*** Opening DOCUMENT TEXT ***

Article originally published on Brexit, Europe and the Left, 13 December 2019 – accessible here
Author: Mark Malone
Just like the US and Europe, the rise of far right politics in Ireland has its origins not in ballot boxes, but rather online through Facebook, Twitter, YouTube and on the darker, less immediately visible spaces – Telegram, Gab, 4Chan and online Irish forums such as PoliticalIreland.com.
Replicating what has been seen elsewhere, Ireland now has a tiny network of demi-celebrities of the far right. Almost all are men who openly talk of being ‘red-pilled’ and refer to other markers showing that they have spent a lot of time steeped in US far right online culture, where people become radicalised and emerge looking to make names for themselves as intellectual leaders or vanguards of coming ethno-nationalist strife. There is not just replication of international far right practice. Indeed, as we have seen in Part 1, the international far right have been heavily involved in Ireland.
Between online forums and community infiltration
Pushing out daily rambling videos and in a persistent self-referential mode, some of these actors have in the past 18 months moved into explicit anti-migrant organising. Over the course of late 2018 through to the present day, there have been a series of anti-migrant protests in towns and villages across Ireland, using a very specific template of hate and scaremongering based on experiments of agitation dating back to March 2016.
For example, on 6 March 2018 a self-described ethno-nationalist made his way into a small office of the County Clare Public Participation Network (PPN) where he proceeded to throw a barrage of questions at a community worker. Presenting himself as an ‘independent journalist’, he demanded to know who funded the community group, what work they did and why they were supporting migrants in the town of Lisdoonvarna. When the community worker asked who it was that he wrote for, he stammered and stumbled, again saying he was an ‘independent journalist’.
It wasn’t long before this ‘independent journalist’ was asked to leave after it was pointed out to him that community workers have no obligation to answer questions to random people walking in off the street, without any credentials whatsoever.

*** Closing DOCUMENT TEXT ***

[DIRECTIONS]:
Decide whether each of these statements agrees with the article on the far right in Ireland, answering yes or no and quoting exactly the words that settle it: (a) The origins of far right politics in Ireland lie in ballot boxes. (b) The international far right have been heavily involved in Ireland. (c) The visitor to the office of the County Clare Public Participation Network presented himself as a community worker.

*** Opening DATA EXTRACT ***

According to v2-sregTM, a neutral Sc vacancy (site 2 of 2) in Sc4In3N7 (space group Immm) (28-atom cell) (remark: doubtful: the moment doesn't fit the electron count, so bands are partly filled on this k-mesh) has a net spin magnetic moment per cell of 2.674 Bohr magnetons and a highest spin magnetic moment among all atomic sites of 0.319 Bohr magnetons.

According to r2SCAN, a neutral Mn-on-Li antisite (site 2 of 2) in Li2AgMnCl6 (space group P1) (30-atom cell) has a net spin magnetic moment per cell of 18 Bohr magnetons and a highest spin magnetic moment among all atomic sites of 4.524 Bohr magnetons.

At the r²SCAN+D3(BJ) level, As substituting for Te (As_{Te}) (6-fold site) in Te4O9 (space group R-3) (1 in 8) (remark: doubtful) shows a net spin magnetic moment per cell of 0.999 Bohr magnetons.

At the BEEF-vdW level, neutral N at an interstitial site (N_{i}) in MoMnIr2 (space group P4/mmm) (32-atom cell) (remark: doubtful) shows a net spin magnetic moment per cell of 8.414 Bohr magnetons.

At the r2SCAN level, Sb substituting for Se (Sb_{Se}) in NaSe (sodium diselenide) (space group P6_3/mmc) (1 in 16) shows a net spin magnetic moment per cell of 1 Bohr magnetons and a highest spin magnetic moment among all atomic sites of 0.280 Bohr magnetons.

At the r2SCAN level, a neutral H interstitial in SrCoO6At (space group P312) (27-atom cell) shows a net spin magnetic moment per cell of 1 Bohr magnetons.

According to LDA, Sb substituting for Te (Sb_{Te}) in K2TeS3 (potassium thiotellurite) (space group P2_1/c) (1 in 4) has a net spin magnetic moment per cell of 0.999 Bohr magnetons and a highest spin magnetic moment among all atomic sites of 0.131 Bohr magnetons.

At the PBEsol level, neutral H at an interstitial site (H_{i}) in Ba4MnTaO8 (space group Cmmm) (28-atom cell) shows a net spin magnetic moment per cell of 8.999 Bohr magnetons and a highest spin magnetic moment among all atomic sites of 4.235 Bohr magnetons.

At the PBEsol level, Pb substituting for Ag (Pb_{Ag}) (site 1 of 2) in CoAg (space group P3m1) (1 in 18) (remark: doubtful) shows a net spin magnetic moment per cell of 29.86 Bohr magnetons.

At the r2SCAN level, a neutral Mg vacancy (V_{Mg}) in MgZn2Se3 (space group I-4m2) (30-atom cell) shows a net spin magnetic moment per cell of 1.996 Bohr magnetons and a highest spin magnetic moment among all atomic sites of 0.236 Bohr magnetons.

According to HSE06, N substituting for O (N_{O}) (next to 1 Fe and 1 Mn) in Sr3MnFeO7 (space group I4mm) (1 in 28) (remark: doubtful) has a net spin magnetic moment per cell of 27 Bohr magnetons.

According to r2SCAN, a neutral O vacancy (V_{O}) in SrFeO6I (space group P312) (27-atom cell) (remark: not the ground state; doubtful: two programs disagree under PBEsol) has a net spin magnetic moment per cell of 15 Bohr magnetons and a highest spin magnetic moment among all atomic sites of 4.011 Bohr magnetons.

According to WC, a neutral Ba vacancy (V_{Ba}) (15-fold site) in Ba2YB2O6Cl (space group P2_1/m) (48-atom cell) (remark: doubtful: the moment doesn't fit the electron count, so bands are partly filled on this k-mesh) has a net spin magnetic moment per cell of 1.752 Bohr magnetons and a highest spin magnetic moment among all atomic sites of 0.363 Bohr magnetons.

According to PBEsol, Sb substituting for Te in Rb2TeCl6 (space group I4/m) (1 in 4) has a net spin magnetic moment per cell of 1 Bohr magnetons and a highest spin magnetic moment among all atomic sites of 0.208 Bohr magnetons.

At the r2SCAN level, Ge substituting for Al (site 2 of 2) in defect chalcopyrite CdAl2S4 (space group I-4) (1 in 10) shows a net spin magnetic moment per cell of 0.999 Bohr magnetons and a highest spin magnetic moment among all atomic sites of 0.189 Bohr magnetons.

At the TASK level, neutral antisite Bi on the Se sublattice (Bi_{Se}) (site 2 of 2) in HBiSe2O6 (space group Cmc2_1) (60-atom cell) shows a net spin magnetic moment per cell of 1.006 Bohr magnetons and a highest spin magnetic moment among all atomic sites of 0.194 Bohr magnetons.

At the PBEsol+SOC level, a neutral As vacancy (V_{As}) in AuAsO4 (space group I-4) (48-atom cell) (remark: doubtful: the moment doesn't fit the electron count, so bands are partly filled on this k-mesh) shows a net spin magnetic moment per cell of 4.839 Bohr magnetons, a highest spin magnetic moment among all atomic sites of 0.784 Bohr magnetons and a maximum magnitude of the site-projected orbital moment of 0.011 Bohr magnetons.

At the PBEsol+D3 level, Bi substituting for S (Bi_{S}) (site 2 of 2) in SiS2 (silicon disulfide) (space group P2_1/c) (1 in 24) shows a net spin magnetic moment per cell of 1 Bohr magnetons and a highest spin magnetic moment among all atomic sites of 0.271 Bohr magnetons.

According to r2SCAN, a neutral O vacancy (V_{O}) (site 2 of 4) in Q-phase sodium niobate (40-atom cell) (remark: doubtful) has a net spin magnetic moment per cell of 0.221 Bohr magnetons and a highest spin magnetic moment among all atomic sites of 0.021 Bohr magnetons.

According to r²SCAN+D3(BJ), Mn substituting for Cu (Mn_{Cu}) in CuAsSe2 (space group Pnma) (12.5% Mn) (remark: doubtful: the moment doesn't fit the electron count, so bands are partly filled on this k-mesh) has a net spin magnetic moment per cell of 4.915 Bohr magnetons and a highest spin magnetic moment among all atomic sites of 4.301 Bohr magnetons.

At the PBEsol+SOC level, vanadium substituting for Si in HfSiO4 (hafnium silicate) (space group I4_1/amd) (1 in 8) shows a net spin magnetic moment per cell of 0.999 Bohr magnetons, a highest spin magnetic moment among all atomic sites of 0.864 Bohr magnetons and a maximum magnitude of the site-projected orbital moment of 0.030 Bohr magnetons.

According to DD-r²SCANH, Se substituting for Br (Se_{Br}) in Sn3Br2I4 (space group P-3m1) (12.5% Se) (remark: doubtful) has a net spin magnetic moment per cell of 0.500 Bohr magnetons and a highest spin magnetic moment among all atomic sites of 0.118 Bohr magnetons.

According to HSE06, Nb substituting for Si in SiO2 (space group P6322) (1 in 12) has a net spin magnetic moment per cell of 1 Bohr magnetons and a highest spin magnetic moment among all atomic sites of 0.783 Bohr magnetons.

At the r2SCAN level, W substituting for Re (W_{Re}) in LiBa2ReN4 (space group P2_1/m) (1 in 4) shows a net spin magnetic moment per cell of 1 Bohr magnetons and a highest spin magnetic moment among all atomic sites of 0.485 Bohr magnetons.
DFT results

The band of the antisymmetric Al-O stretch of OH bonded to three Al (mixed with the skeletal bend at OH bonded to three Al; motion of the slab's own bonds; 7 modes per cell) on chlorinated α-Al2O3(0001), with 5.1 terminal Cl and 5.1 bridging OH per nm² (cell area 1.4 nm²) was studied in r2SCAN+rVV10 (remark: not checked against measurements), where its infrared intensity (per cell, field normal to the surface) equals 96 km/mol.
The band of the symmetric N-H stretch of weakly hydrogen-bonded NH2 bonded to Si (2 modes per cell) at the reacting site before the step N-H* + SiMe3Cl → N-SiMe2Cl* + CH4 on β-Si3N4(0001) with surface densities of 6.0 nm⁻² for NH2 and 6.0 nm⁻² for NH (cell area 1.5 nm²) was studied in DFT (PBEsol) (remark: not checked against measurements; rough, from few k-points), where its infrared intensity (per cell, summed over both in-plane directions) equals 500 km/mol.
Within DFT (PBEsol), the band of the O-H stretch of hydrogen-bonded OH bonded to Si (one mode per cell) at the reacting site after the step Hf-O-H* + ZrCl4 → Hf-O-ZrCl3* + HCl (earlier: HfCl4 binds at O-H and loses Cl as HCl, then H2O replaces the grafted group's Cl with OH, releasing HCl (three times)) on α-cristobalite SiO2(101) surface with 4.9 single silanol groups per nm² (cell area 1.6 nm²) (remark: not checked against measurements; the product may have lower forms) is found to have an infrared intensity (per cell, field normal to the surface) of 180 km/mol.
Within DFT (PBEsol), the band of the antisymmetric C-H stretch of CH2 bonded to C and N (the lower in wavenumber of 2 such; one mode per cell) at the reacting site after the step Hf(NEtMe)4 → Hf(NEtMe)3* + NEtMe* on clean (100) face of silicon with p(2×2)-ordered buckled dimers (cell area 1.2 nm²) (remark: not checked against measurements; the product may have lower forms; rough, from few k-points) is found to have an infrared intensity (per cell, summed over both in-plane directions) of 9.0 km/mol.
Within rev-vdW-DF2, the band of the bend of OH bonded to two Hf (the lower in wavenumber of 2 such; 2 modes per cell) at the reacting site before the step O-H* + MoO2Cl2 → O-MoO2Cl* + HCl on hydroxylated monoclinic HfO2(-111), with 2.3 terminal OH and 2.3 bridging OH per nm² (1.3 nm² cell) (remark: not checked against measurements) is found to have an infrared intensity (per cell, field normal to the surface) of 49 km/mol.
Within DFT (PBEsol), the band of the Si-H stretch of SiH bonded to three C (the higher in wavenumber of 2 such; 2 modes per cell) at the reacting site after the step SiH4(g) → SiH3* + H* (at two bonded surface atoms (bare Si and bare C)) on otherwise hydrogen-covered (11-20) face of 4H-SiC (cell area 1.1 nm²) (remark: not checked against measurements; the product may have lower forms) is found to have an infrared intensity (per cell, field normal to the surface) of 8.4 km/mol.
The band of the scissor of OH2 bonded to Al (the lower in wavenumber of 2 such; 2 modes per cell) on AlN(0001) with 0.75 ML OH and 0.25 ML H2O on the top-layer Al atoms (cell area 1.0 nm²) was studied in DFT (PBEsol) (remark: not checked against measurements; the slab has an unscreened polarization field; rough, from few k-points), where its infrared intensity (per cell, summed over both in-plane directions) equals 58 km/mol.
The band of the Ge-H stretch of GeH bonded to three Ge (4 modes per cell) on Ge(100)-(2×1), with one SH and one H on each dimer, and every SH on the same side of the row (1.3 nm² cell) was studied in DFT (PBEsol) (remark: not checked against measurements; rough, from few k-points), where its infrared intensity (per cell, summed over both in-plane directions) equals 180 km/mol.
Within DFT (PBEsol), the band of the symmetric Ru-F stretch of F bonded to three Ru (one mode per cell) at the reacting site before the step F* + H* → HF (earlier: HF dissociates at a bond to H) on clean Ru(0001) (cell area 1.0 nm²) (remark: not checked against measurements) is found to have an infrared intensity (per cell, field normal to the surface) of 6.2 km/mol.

*** Closing DATA EXTRACT ***

[FINAL ANSWER]:
(a) No: "has its origins not in ballot boxes, but rather online"
(b) Yes: "the international far right have been heavily involved in Ireland"
(c) No: "Presenting himself as an ‘independent journalist’"